SxSW: Learning From Comics

by Luke Wroblewski March 14, 2006

The How to Blog for Money by Learning From Comics panel at SxSW2006 was an interesting look at how Web business models have been applied to the monetization of a particular medium: comics. Between them, the panelists had tried virtually every Web monetization method under the sun. Their mileage with each varied:

  • Business Models discussed: subscription, syndication, advertising, merchandising, tip jar, product placement, micro-payments, ad generation & placement.
  • Subscription models don't work unless current fame (of the author or comic) carries over or tied to additional product. No one buys art unseen.
  • Daring Fireball’s subscription model: $20 gets you full test RSS feed; $30 gets you a t-shirt (4:1 buy the t-shirt). NPR always includes a physical item with a “subscription.” There is a psychological angle of paying for things you can touch vs. digital content.
  • The “radio model” of syndication to multiple sources and receiving a cut worked well for one author.
  • Web comics need an audience first. Then can monetize 10% of their audience most easily through merchandise sales (t-shirts, books, etc.).
  • Customers don’t like ads that are out of place. Ads should not disrupt the voice of the content but the voice of the content could be applied to ads.
  • Kottke.org does not run ads because of trust and a perception that they disrupt the user experience. He raised $40,000 via donations (tip jar).
  • All the panelists were against product placements within comics.
  • Daring Fireball added Google AdSense and used an analogy about hairpieces that day. They received 1,200 dollars the first day from AdSense. Since then, the revenue has stabilized to enough for hosting bills.
  • OK/Cancel encountered a trade-off between paying the bills with Google ads and usability.

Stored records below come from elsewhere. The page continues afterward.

rev-vdW-DF2 predicts that the reaction RuO(cymene)* → Ru(cymene)* + O* on Ru(0001) (cymene: p-cymene) has a Ru–O distance in the transition state, breaking bond of 2.50 Å, a ν_imag of the transition state (magnitude, slab frozen) of 91 1/cm, a Bader charge on the adsorbate in the transition state (net) of -0.45 e and an E_ZPE(TS) − E_ZPE(IS) of -0.03 eV.
rev-vdW-DF2 gives the reaction Ru(acac)2* → Ru(acac)* + acac* on Ru/Si-terminated CsCl-type RuSi(110) (acac: acetylacetonate) (remark: the surface itself rearranges; DFT didn't follow the whole path) a Ru–O distance in the transition state, breaking bond of 2.55 Å, a ν_imag of the transition state (magnitude, slab frozen) of 99 1/cm, a Bader charge on the adsorbate in the transition state (net) of -1.52 e and an E_ZPE(TS) − E_ZPE(IS) of -0.05 eV.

Simulation summary

According to r2SCAN+rVV10, CrVO4-type TiPO4 in Cmcm has a heat of formation of -2.83 eV/atom. According to DFT-LDA, LiGdCl4 in I41/a has a TDDFT absorption depth at 30.4 nm of 58.0 nm, a TDDFT absorption depth at 58.4 nm of 10.9 nm, a 30.4 nm reflectivity calculated with time-dependent DFT of 0.52 %, a 58.4 nm reflectivity calculated with time-dependent DFT of 9.0 % and a ratio of the absorption depth at 30.4 nm to that at 58.4 nm of 5.3.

At the PBEsol+D3 level, zinc-blende MgSe(110) (thickness t = 10.5 Å) shows a CBM depth below vacuum of 3.62 eV.

At the PBE level, Ga₃Sn (space group Cm) (remark: without LO-TO splitting) shows a highest phonon wavenumber at q = 0 (without LO–TO splitting) of 211 cm⁻¹.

{"compound": "MgCu2SiSeTe3", "space_group": "Cm", "system": "(001) in-plane biaxial strain of +2.25%, no out-of-plane cell relaxation", "method": "PBEsol", "minimum optical phonon frequency ω_min at the Γ point (imaginary modes negative) [cm⁻¹]": 50.15}
{"compound": "oxygen (O)", "space_group": "Cmcm", "method": "PET-OMat-S+D3(BJ) (machine-learned potential)", "minimum optical phonon frequency ω_min at the Γ point (imaginary modes negative) [cm⁻¹]": 67.61}
{"compound": "Zr6CoSe2", "space_group": "P-62m", "method": "PBEsol", "minimum optical phonon frequency ω_min at the Γ point (imaginary modes negative) [cm⁻¹]": 112.2, "ab-plane electron-phonon resistivity at room temperature [uOhm cm]": 98.35, "c-axis resistivity due to electron-phonon scattering at room temperature [uOhm cm]": 17.97, "EPC constant λ": 0.352, "mean free path le of conduction electrons at room temperature [nm]": 4.610}
{"compound": "MgAl2TiO6", "space_group": "R-3", "method": "PET-OMat-S (machine-learned potential)", "modulus of rigidity (Hill average) [GPa]": 85.14, "Hill Young's modulus EH [GPa]": 210.7, "elastic stiffness constant C11 [GPa]": 371.5, "elastic stiffness constant C12 [GPa]": 102.2, "elastic stiffness constant C13 [GPa]": 41.31, "elastic stiffness constant C33 [GPa]": 183.2}
{"compound": "Fr2Cs3NaH6", "space_group": "Cm", "method": "r2SCAN+SOC", "atomic volume [Å³ per atom]": 29.5}
{"compound": "CoNi5Al2", "space_group": "I4/mmm", "method": "r2SCAN+rVV10", "atomic volume [Å³ per atom]": 11.0}
{"compound": "VMo2Mn", "space_group": "F-43m", "method": "HSE06", "polycrystalline longitudinal sound velocity [km/s]": 7.040, "transverse sound velocity vt of the polycrystalline aggregate [km/s]": 3.926, "Debye temperature (elastic) [K]": 545.8}
{"compound": "BaCaMg", "space_group": "I4mm", "system": "(110) plane strained biaxially by -1%", "method": "LDA", "calculated bandgap energy [eV]": 0.00}
{"compound": "wurtzite beryllium telluride", "system": "(0001) plane strained biaxially by +1.2%", "method": "r2SCAN", "atomic volume [Å³ per atom]": 23.2}
{"compound": "Ag2Au3Zn", "space_group": "P4/mmm", "method": "PBEsol", "minimum optical phonon frequency ω_min at the Γ point (imaginary modes negative) [cm⁻¹]": 45.95}
{"compound": "YCd2NbO6", "space_group": "R3", "method": "PBEsol", "atomic volume [Å³ per atom]": 13.1}
{"compound": "KCaSb", "space_group": "P4/nmm", "method": "r2SCAN", "conduction-band effective mass [m₀]": 0.70}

Calculated properties

According to MACE-MPA-0 (machine-learned potential), NiAgCu2 (#139) has a V/N of 13 Å³/atom.

According to SCAN, ordered Zn0.5Hg0.5Se (#115) has a V/N of 26 Å³/atom.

The ads performed better but obscured content below the fold.
  • Several of the panelists were utilizing or building a targeted ad network to provide reach for a more relevant audience.

Fans will go out and spread the word about your content better than any form of advertising. How do you encourage fandom to increase traffic?

  • Best way to increase traffic is quality content -frequently.
  • Every once in a while you will stumble on some hot topic and attract a new audience.
  • Expect not to retain the traffic that comes to you from hot tangential topics.